Apple’s design objective for many years now has been to make their products look sleeker, simpler, thinner. In order to achieve that design aim, often times they have to sacrifice some things. Especially with their newer MacBook and iMac computers. To achieve that sleek profile they have in all their products these days, upgradability has been very limited. Apple clearly does not want you tinkering around in their systems.
NVMe M.2 Drives and Compatibility with Macs
We have talked about NVMe M.2 drives before. We already know the speed upgrade they give over standard SATA drives. You might have heard all the fuss about the better reliability and speeds etc. Now you are thinking of upgrading your Mac with a higher capacity and higher performance M.2 NVMe drive. In most windows machines, that is a pretty simple task. Assuming the motherboard in your desktop or laptop has an M.2 slot and supports NVMe, upgrading is simple as just placing the drive into the slot and screwing it in. With Mac, however, the process is nowhere near as easy.
There are a lot of factors that can complicate the process of upgrading the SSD of your MacBook with an NVMe M.2 drive.

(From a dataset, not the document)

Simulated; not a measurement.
{"formula": "SrAl2O4", "space_group": "Ama2", "property": "electronic permittivity and Born charges", "method": {"name": "HSE06 perturbation theory, with the ions held, on the structure from r²SCAN", "program": "dft", "known_error": "In our tests of HSE06 on 19 crystals without moments, the electronic permittivity was typically 2% from the measured one, and at worst 35% too low."}, "notes": ["The indices and the reflectance, at normal incidence, hold well below the gap and above the vibrations, and the polarisability is by Clausius and Mossotti's relation. A single permittivity is a mean over directions, and the single index and the reflectance follow from the mean electronic permittivity. The principal indices are listed lowest first, and the birefringence is their spread.", "Tensors have x along a and y in the plane of a and b, and a Born tensor is that of the atom at its site's listed position, with a row for each direction of the field. An element's sites are numbered in the structure's order.", "The structure's stability wasn't tested in HSE06.", "The remaining notes are on the crystal's structure and ground state.", "The gap in r²SCAN is typically 20 to 30% too narrow, by our tests."], "caution": "The crystal's structure or ground state is in some doubt; see the notes after the results.", "values": {"electronic_permittivity": 2.68, "refractive_index": 1.64, "principal_refractive_indices": [1.633, 1.635, 1.64], "birefringence": 0.007, "reflectance_below_the_gap": 0.058, "electronic_polarisability_Å3_per_formula_unit": 8.25, "electronic_permittivity_tensor": [[2.67, 0, 0], [0, 2.69, 0], [0, 0, 2.67]], "born_charges_e": [{"site": "Sr", "mean": 2.46, "tensor": [[2.65, 0, 0], [0, 2.49, 0], [0, 0.05, 2.25]]}, {"site": "Al", "mean": 2.49, "tensor": [[2.37, 0.02, -0.03], [-0.01, 2.48, 0.06], [0.02, -0.02, 2.6]]}, {"site": "O1", "mean": -1.86, "tensor": [[-1.65, -0.37, 0], [-0.34, -2.26, 0], [0, 0, -1.66]]}, {"site": "O2", "mean": -1.89, "tensor": [[-2.43, 0, 0], [0, -1.67, -0.2], [0, -0.16, -1.56]]}, {"site": "O3", "mean": -1.85, "tensor": [[-1.65, 0.32, 0.16], [0.29, -1.76, -0.11], [0.11, -0.08, -2.12]]}]}, "measured": ["Measured on Sr(AlO2)2 (P21): refractive index 1.663 (at 589 nm, greatest principal value).", "Measured on Sr(AlO2)2 (P21): refractive index 1.649 (at 589 nm, least principal value)."], "structure": {"cell": {"a": 8.49, "b": 8.859, "c": 5.127}, "sites": [["Sr", "4b", 0.25, 0.0043, 0], ["Al", "8c", 0.054, 0.1744, 0.4664], ["O", "4a", 0, 0, 0.3334], ["O", "4b", 0.25, 0.2033, 0.3744], ["O", "8c", 0.0449, 0.1774, 0.8085]], "relaxed_in": "r²SCAN", "starting_structure": "a calculated one from the Open Quantum Materials Database"}, "ground_state": {"method": "r²SCAN", "program": "dft", "energy_above_hull_meV_per_atom": 15, "magnetic_order": "none"}, "notes_on_the_results": {"notes": ["The remaining notes are on the crystal's structure and ground state.", "The crystal lies 15 meV per atom above another structure of this formula, a measured one (COD 2002284) in space group P2_1."]}, "run_times": {"this_property": ["HSE06 single point (14 atoms, 18 k-points): 9 s on 16 vCPUs (AMD EPYC).", "HSE06 DFPT permittivity and Born charges with their ground state (14 atoms, 18 k-points, further k-points of its own for the field's response): 33 s on 16 vCPUs (AMD EPYC).", "Together these used 11 vCPU-minutes."]}}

We’ll be going through all of the issues you might run into when upgrading your MacBook’s SSD.
What type of Mac do you own?
This is obviously the main thing to keep in mind when you decide to upgrade your machine. Macbooks might be easier to upgrade as in order to access them, you just have to open the screws from the bottom panel and remove the current hard drive installed. If you own a Mac mini, the process is a bit more difficult but still doable. The hardest device to upgrade in Apple’s current lineup is the iMac. There really isn’t an easy way to do this. As there is no traditional access to the motherboard in this. The only upgradable part of the iMac is the RAM. In order to access the SSD, you will have to buy a separate toolkit to pry the iMac open from the front. We do not recommend this if you are not a tech savvy person.
Proprietary Mac SSDs
The iMac and MacBooks use apple own proprietary SSDs. While most of the time (especially on the newer models) the speed is quite impressive, you might want more storage. Instead of paying for Apple’s own proprietary SSD upgrade it might sound more appealing to go the cheaper NVMe M.2 route. That sounds easy and all but the SSDs used in the newer Mac computers are built specifically for the Mac. There is a size limit here which is different for every Mac of course. It’s quite possible that older machines will not even have the M.2 slot.

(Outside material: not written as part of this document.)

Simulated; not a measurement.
{"formula": "Mg2Pd3Au3", "space_group": "Pmmm", "property": "Bader charges", "method": {"name": "r²SCAN, with Bader's analysis of the density", "program": "our DFT code", "known_error": "In our tests on over 100 crystals, our DFT code's and VASP's mean charges of an element differed by 0.01 e in the median, and by about 0.3 e at most, in perchlorates, where our DFT code's match a calculation with all the electrons."}, "notes": ["Sites are numbered by element in the order of the structure's list, and are given only where an element's atoms differ by 0.05 e or more.", "A Bader charge is not an oxidation state: in a salt it's usually smaller, and in an alloy it also counts how the atoms share the space.", "Our own script averages the atoms' charges, and gives any maximum of the density on a bond between two like atoms of a non-metal or metalloid to those atoms.", "Electrons between the atoms, as in an electride, count as an atom's unless the density has a maximum there.", "The values leave out spin–orbit coupling."], "values": {"mean_charges_e": {"Mg": 1.63, "Pd": -0.47, "Au": -0.62}, "charges_of_unlike_sites_e": {"Pd1": -0.53, "Pd2": -0.38, "Pd3": -0.5}, "mean_basin_volumes_Å3": {"Mg": 5.5, "Pd": 18.4, "Au": 20.8}}, "structure": {"cell": {"a": 4.018, "b": 4.077, "c": 7.845}, "sites": [["Mg", "2q", 0, 0, 0.2413], ["Pd", "1b", 0.5, 0, 0], ["Pd", "1d", 0.5, 0, 0.5], ["Pd", "1e", 0, 0.5, 0], ["Au", "1g", 0, 0.5, 0.5], ["Au", "2t", 0.5, 0.5, 0.2455]], "relaxed_in": "r²SCAN", "starting_structure": "a calculated one from the Alexandria database"}, "ground_state": {"method": "r²SCAN", "program": "our DFT code", "energy_above_hull_meV_per_atom": 0, "magnetic_order": "none"}, "run_times": {"this_property": ["Our DFT code, r²SCAN single point with Bader charges (8 atoms, 700 k-points): 40 s on 4 vCPUs (AMD EPYC)."]}}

MacOS is designed and optimized specifically to work with Apple hardware. That is why Macs can deliver such great performance in nearly every situation (again, gaming is an exception). MacOS and Apple’s hardware is the perfect blend of great software working in tandem with great hardware. Sadly, upgradability is sacrificed for that. Older MacOS versions do not support NVMe at all so even if your Mac does have an M.2 drive it won’t work at all. However, testing has shown that MacOS High Sierra and upwards has added support for 3rd party NVMe M.2 drives. Mind you, there will still be the need of an adapter if your specific Mac model does not support the form factor of the drive you have picked.
To put it in a nutshell, Mac does have support for NVMe drives these days and the overall confusion has gotten cleared up a bit. You will still need to find to find the right type of M.2 drive for your specific Mac model and make sure that your software is up to date. However, it is still not a relatively easy task and it’s not much cheaper than buying an external SSD or just buying a higher capacity Mac computer from the get-go. Our recommendation is that, if you have an older Mac and are running out of storage, it would be easier to just go with an external hard drive. We also firmly believe that the newer Macs have blazing fast SSDs and if speed is your concern you should put that to the side. Now, if you have an older Mac and want to give it a little bit of kick in performance, an M.2 NVMe drive upgrade is a good way to do so. It’s surely not easy but it is possible.